#### WHAT THE EXERCISE ASKS:
Write out the entries below exactly. End with the line that contains "SrCaGe4O10, P1, -, rigid-ion".

BEGIN SUPPLIED MATERIAL

Computed values

In2Sc3N5 (space group R-3m, #166) by GGA-PBE => computed smallest valence-to-conduction band gap at the same k-point 1.853 eV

compound, symmetry, system, method, remark, result
Ni3Ga7, Im-3m, "neutral vacant nickel site (Va_Ni), 40-site supercell, μ_Ga at the Ga-rich limit", DFT-HSE06, doubtful: it includes the strain energy of another functional's geometry, formation energy E_f 0.36 eV
Cs2AgAs, Cmcm, -, DD-r2SCANH, -, calculated VBM–CBM gap 1.97 eV
AgIn5S4Se4, P-42m, "phosphorus at the selenium position (P_Se), 1/8 substitution", DFT-r2SCAN, -, lattice parameter a 5.691 Å; c 11.79 Å; average nearest-neighbor distance at the 3-coordinate dopant site 2.463 Å; change in average atomic volume -1.138 %
AgBi2S3F, P21/m, "(010) facet, slab thickness = 9.8 Å", DFT-r2SCAN, -, calculated lowest direct bandgap 1.381 eV
Mg2Au2Ag3, C2/m, -, AM05, -, density of electronic states g(E) within roughly 0.2 eV on either side of the Fermi level 0.259 states/eV per atom
SrCaGe4O10, P1, -, rigid-ion Morse (force field), doubtful, cell volume per atom 12.1 A^3/atom
Mg3La3Cu3As2P4, Cm, -, DFT-PBEsol, -, harmonic mean of the directional hole effective masses 0.354 mₑ; mixing enthalpy with respect to P3m1 MgLaCuP2 and P3m1 MgLaCuAs2 1.787 meV/atom
ordered Hf0.375Zr0.625N, P-1, "neutral vacant nitrogen site (Va_N) (site 2 of 4), calculated in a cell of 32 atoms", DFT-PBEsol, -, density of electronic states g(E) within roughly 0.4 eV on either side of the Fermi level 0.316 states/eV per atom
Ni2AgIn2, P3m1, "(11-20) facet, slab thickness = 4.3 Å", DFT (LDA), doubtful: it includes the strain energy of another functional's geometry, surface energy γ 1.26 J/m²
Ru4GeSi3, P4/mmm, "In substituting for Ge, 1 in 4", BEEF-vdW, -, density of electronic states g(E) within roughly 0.4 eV on either side of the Fermi level 0.222 states/eV per atom
ordered In0.4Ga0.6P, C2, -, GFN1-xTB (tight binding), -, G_Hill 35.04 GPa; Hill Young's modulus EH 90.47 GPa; ν (Hill average) 0.291; Vickers hardness (empirical model) 5.290 GPa
MgSc2Fe, P4/mmm, "(110) surface, 6.6 Å film", r2SCAN+rVV10, -, density of electronic states g(E) within roughly 0.2 eV on either side of the Fermi level 1.196 states/eV per atom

| formula | space group | case | expt. | functional | remark | result |
|---|---|---|---|---|---|---|
| tetragonal LaOCl | P4/nmm | +1.5% biaxial strain in the (100) plane | - | HSE06@PBE | - | computed smallest direct gap 6.475 eV |
| rhombohedral HfZrSe4 | R-3m | +0.5% biaxial strain in the (0001) plane | - | DFT (PBEsol) | - | lattice constant a 4.979 Å; lattice constant c 17.79 Å; density 7.638 g/cm³; mean distance to the nearest neighbour 2.658 Å; shortest distance from Hf to its first shell of neighbours 2.639 Å; longest distance from Hf to its first shell of neighbours 2.889 Å |
| trigonal Ta3Nb2VN6 | P3 | -1.2% biaxial strain in the (0001) plane | - | optB86b-vdW | - | density of states within about 0.4 eV of the Fermi level 0.155 states/eV per atom |
| hexagonal Sc2Ni2N3I3 | P-6m2 | - | - | PET-OMat-S (machine-learned potential) | - | formation energy -0.02 eV per atom |
| BaFeO3 | Pm-3m | +2.25% shear strain between [001] and [110] | - | MACE-MPA-0 (machine-learned potential) | - | energy relative to the unstrained cell 1.673 meV/atom; shear stress 1.824 GPa |
| Ba2SrO3 | P-3m1 | at 4 GPa | - | PW91 | - | volume 19.4 Å³ per atom |
| Mg3MnO4 | C2/m | +0.75% uniaxial strain along [001] | - | PET-OMat-S (machine-learned potential) | - | energy relative to the unstrained cell 0.451 meV/atom; uniaxial stress, positive in tension 1.860 GPa |
| monoclinic Si2CO6 | C2 | - | - | DFT (PBE) | - | lattice constant a 7.670 Å; lattice constant b 4.887 Å; lattice constant c 5.149 Å; density 2.825 g/cm³; mean distance to the nearest neighbour 1.499 Å; β of the conventional cell 90.95 ° |
| WMoTe4 | - | 2D sheet | - | DFT (PBEsol) | - | density of states within about 0.2 eV of the Fermi level 0.186 states/eV per atom; mean in-plane Young's modulus of the sheet 89.32 N/m |
| monoclinic SnGeS2 | Cm | - | - | revPBE | - | bulk modulus 29 GPa |
| T′-neodymium cuprate | I4/mmm | +5.4% shear strain between [100] and [001] | unstrained Nd2CuO4 (I4/mmm): ordered moment = 1.3 μB (for Nd, 0.4 K, neutron diffraction) | DFT (PBE) | - | density of states within about 0.2 eV of the Fermi level 1.394 states/eV per atom; spin polarisation near the Fermi level 94.12 %; largest spin moment on one atom 2.737 μB; energy relative to the unstrained cell 3.710 meV/atom; shear stress 1.716 GPa |
| tetragonal lithium nickel oxide | I4_1/amd | - | - | DFT (PBE) | - | net magnetic moment 0.00 μB per atom |
| Mn6RuPtC2 | P4/mmm | on the lattice of Mn6RuPtN2 | - | revTPSS | doubtful | net magnetic moment 0.87 μB per atom |
| trigonal PbCdSSe | P3m1 | - | - | DFT (PBE) | - | formation energy -0.49 eV per atom |
| trigonal YAlN2 | P3m1 | -0.8% biaxial strain in the (0001) plane | - | DFT (PBEsol) | - | volume 13.9 Å³ per atom |
| monoclinic Ga6N5As | Cm | - | - | DFT (PBEsol) | - | volume 12.9 Å³ per atom |
| A-type lutetium oxide | - | +0.75% biaxial strain in the (0001) plane | - | PBE+D3 | - | lowest optical phonon at the zone centre (negative if imaginary) 100.2 cm⁻¹ |
| 3R-ScCuO2 | - | +0.75% shear strain between [11-20] and [1-100] | - | DFT (PBEsol) | - | lowest optical phonon at the zone centre (negative if imaginary) 131.0 cm⁻¹; mean electronic relative permittivity 6.066; long-wavelength refractive index (mean over directions) 2.463 |
| trigonal CoNiAs2 | P-3m1 | -2.4% uniaxial strain along [11-20] | - | PET-MAD-S 1.6 (machine-learned potential) | - | lowest optical phonon at the zone centre (negative if imaginary) 119.6 cm⁻¹ |
| trigonal ZrMo3N4 | P-3m1 | +3.38% shear strain between [1-100] and [0001] | - | r2SCAN meta-GGA | - | density of states within about 0.2 eV of the Fermi level 0.376 states/eV per atom; energy relative to the unstrained cell 9.442 meV/atom; shear stress 8.495 GPa |
| cubic ZrNi4Zn | F-43m | +0.8% uniaxial strain along [001] | - | DFT-LDA | - | volume 12.0 Å³ per atom |
| cubic tin telluride | F-43m | - | - | DFT (PBEsol) | - | energy relative to the rocksalt structure 356.9 meV/atom |
| LuTiSeO6 | P312 | at 8 GPa | - | DFT (PBE) | - | lattice constant a 5.026 Å; lattice constant c 4.605 Å; density 6.558 g/cm³; mean distance to the nearest neighbour 1.940 Å; shortest distance from Ti to its first shell of neighbours 1.951 Å; longest distance from Ti to its first shell of neighbours 1.951 Å |
| rhombohedral Ni3Cu3Sn2 | R-3m | - | - | DFT (PBE) | - | density of states within about 0.2 eV of the Fermi level 0.459 states/eV per atom |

{"compound": "Ag2CuSn", "space_group": "P3m1, No. 156", "system": "under 2.5 GPa", "method": "PBEsol+D3(BJ)", "remark": "doubtful: the k-mesh, or the interpolation on it, may be too coarse", "N(E) within ~0.2 eV of E_F [states/eV per atom]": 0.346, "⟨v_F⟩ [10⁵ m/s]": 9.232}
{"compound": "Ni20B6Sn3", "space_group": "Fm-3m", "system": "+3% uniaxial strain along [111], other dimensions held", "method": "GGA-PBEsol", "largest local magnetic moment (spin contribution) [μB]": 0.001}
{"compound": "Cr2MnO4", "space_group": "F-43m, No. 216", "method": "GGA-PBEsol", "enthalpy of formation [eV/atom]": -1.9}
{"compound": "ordered Ta1.5Nb0.5Se5", "space_group": "P4mm, No. 99", "method": "MACE-MPA-0 (machine-learned potential)", "remark": "without LO-TO splitting", "maximum zone-center phonon frequency (no LO-TO splitting) [cm^-1]": 277}
{"compound": "HfSSe", "space_group": "P3m1", "system": "+2% uniaxial strain along [11-20]", "method": "HSE", "calculated direct band gap [eV]": 2.235}
{"compound": "HfOs", "space_group": "Pm-3m, No. 221", "system": "+2% equibiaxial strain in (111)", "method": "GGA-PBE", "lowest zone-centre optic mode frequency (negative when imaginary) [cm^-1]": 134.9}
{"compound": "BaIn2P2", "space_group": "P63/mmc, No. 194", "method": "RPBE", "remark": "without LO-TO splitting", "maximum zone-center phonon frequency (no LO-TO splitting) [cm^-1]": 252}
{"compound": "NaInO2", "space_group": "R-3m", "system": "at 20 GPa", "method": "GGA-PBE", "calculated bandgap energy [eV]": 2.6, "expt.": "NaInO2 (rhombohedral delafossite, R-3m) at ambient pressure: band gap 3.9 eV (powder, diffuse reflectance spectroscopy)"}
{"compound": "Li2CuGe", "space_group": "F-43m", "system": "on the lattice of Li2AuGe", "method": "AM05", "N(E) within ~0.2 eV of E_F [states/eV per atom]": 0.288, "⟨v_F⟩ [10⁵ m/s]": 8.759}
{"compound": "Sc2TaVO8", "space_group": "I-4", "system": "+3% biaxial strain in the (001) plane", "method": "r²SCAN", "average in-plane stress (σ_xx + σ_yy)/2 (tensile > 0) [GPa]": 10.08}
{"compound": "Cd3CoO4", "space_group": "Pm, No. 6", "method": "GGA-PBEsol", "mass per unit volume [g cm⁻³]": 6.489, "average nearest-neighbor distance ⟨d_NN⟩ [Å]": 2.041, "cell parameter a [Å]": 5.633, "lattice parameter b [Å]": 3.440, "lattice constant c [Å]": 6.077, "∠(a, c) of the conventional cell [°]": 90.93}
{"compound": "NiSi2", "space_group": "Fm-3m", "system": "-0.75% biaxial strain in the (001) plane", "method": "GFN1-xTB (tight binding)", "strain energy per atom [meV atom⁻¹]": 0.188, "average in-plane stress (σ_xx + σ_yy)/2 (tensile > 0) [GPa]": -0.112}
{"compound": "AgSbTi2O6", "space_group": "R3", "method": "HSE", "calculated bandgap energy [eV]": 3.5}
{"compound": "Fe6NiPt", "space_group": "P4/mmm, No. 123", "system": "-1.5% [100] uniaxial strain", "method": "GGA-PBEsol", "cell volume per atom [Å3/atom]": 12}
{"compound": "B1 BaTe", "method": "GGA-PBE", "cell volume per atom [Å3/atom]": 44, "expt.": "volume 42.62 Å³/atom (diffraction)"}
{"compound": "Ge2NiPd", "space_group": "Pmn21, No. 31", "system": "strained +3.6% in shear between [100] and [001]", "method": "GGA-PBEsol", "average nearest-neighbor distance ⟨d_NN⟩ [Å]": 2.398, "minimum first-shell distance around Pd [Å]": 2.398, "longest Pd–X distance (X = first-shell neighbor) [Å]": 2.919}
{"compound": "CdO6W2Zn", "space_group": "R3, No. 146", "system": "under 10 GPa", "method": "GGA-PBEsol", "cell parameter a [Å]": 4.866, "lattice constant c [Å]": 16.08, "mass per unit volume [g cm⁻³]": 9.693, "average nearest-neighbor distance ⟨d_NN⟩ [Å]": 2.005, "W-site bond length averaged over the 6 nearest neighbours [Å]": 2.021}
{"compound": "AgGe2O6Sc", "space_group": "R-3, No. 148", "method": "GGA-PBEsol", "m_e* [m_e]": 0.41}
{"compound": "HfO8Si3", "space_group": "C222, No. 21", "method": "GGA-PBEsol", "remark": "doubtful: two programs disagree under PBEsol", "direction-averaged hole mass m_h (harmonic mean) [m_e]": 3.137}
{"compound": "Al2LaLuO6", "space_group": "P4/mmm, No. 123", "system": "under 2.5 GPa", "method": "r²SCAN", "cell volume per atom [Å3/atom]": 10}
{"compound": "NiO3Sn", "space_group": "R-3, No. 148", "method": "GGA-PBE", "enthalpy of formation [eV/atom]": -1.2}
{"compound": "Co6NbTi", "space_group": "P-6m2, No. 187", "system": "strained +2.25% in shear between [0001] and [1-100]", "method": "revTPSS", "net magnetization [Bohr magnetons per atom]": 0.0}
{"compound": "AlIrRuTi", "space_group": "P4mm, No. 99", "system": "+2% [110] uniaxial strain", "method": "PET-OMat-S (machine-learned potential)", "cell volume per atom [Å3/atom]": 14}
{"compound": "Al7CsGeSr", "space_group": "P4mm, No. 99", "method": "PET-OMat-S (machine-learned potential)", "lowest zone-centre optic mode frequency (negative when imaginary) [cm^-1]": 35.70}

Within r2SCAN meta-GGA, FeCaSrBeO6 in F-43m is found to have a ΔEf of -1.49 eV per atom. Within vdW-DF-C09, Hg2Cd5Te7 in R3m (remark: doubtful: it includes the strain energy of another functional's geometry) is found to have a ΔEf of -0.23 eV per atom. Ba3Mo2O9 in R-3m was studied in vdW-DF-cx, where its ΔEf equals -2.95 eV per atom. ZrCu2Si in P63/mmc was studied in HSE06 hybrid DFT (remark: doubtful: it includes the strain energy of another functional's geometry), where its ΔEf equals -0.39 eV per atom. Within DFT (PBEsol), GaInPt4Y2 in P-3m1 is found to have a ΔEf of -0.99 eV per atom. Ga2InY2P5 in I4mm was studied in r2SCAN meta-GGA, where its ΔEf equals -0.68 eV per atom. Within mBEEF, MoCr4N3 in P63/mmc is found to have a ΔEf of -0.37 eV per atom. Within rev-vdW-DF2, V2ZrSe6 in P-31m is found to have a ΔEf of -0.88 eV per atom.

END SUPPLIED MATERIAL

#### SOLUTION:
Computed values

In2Sc3N5 (space group R-3m, #166) by GGA-PBE => computed smallest valence-to-conduction band gap at the same k-point 1.853 eV

compound, symmetry, system, method, remark, result
Ni3Ga7, Im-3m, "neutral vacant nickel site (Va_Ni), 40-site supercell, μ_Ga at the Ga-rich limit", DFT-HSE06, doubtful: it includes the strain energy of another functional's geometry, formation energy E_f 0.36 eV
Cs2AgAs, Cmcm, -, DD-r2SCANH, -, calculated VBM–CBM gap 1.97 eV
AgIn5S4Se4, P-42m, "phosphorus at the selenium position (P_Se), 1/8 substitution", DFT-r2SCAN, -, lattice parameter a 5.691 Å; c 11.79 Å; average nearest-neighbor distance at the 3-coordinate dopant site 2.463 Å; change in average atomic volume -1.138 %
AgBi2S3F, P21/m, "(010) facet, slab thickness = 9.8 Å", DFT-r2SCAN, -, calculated lowest direct bandgap 1.381 eV
Mg2Au2Ag3, C2/m, -, AM05, -, density of electronic states g(E) within roughly 0.2 eV on either side of the Fermi level 0.259 states/eV per atom
SrCaGe4O10, P1, -, rigid-ion Morse (force field), doubtful, cell volume per atom 12.1 A^3/atom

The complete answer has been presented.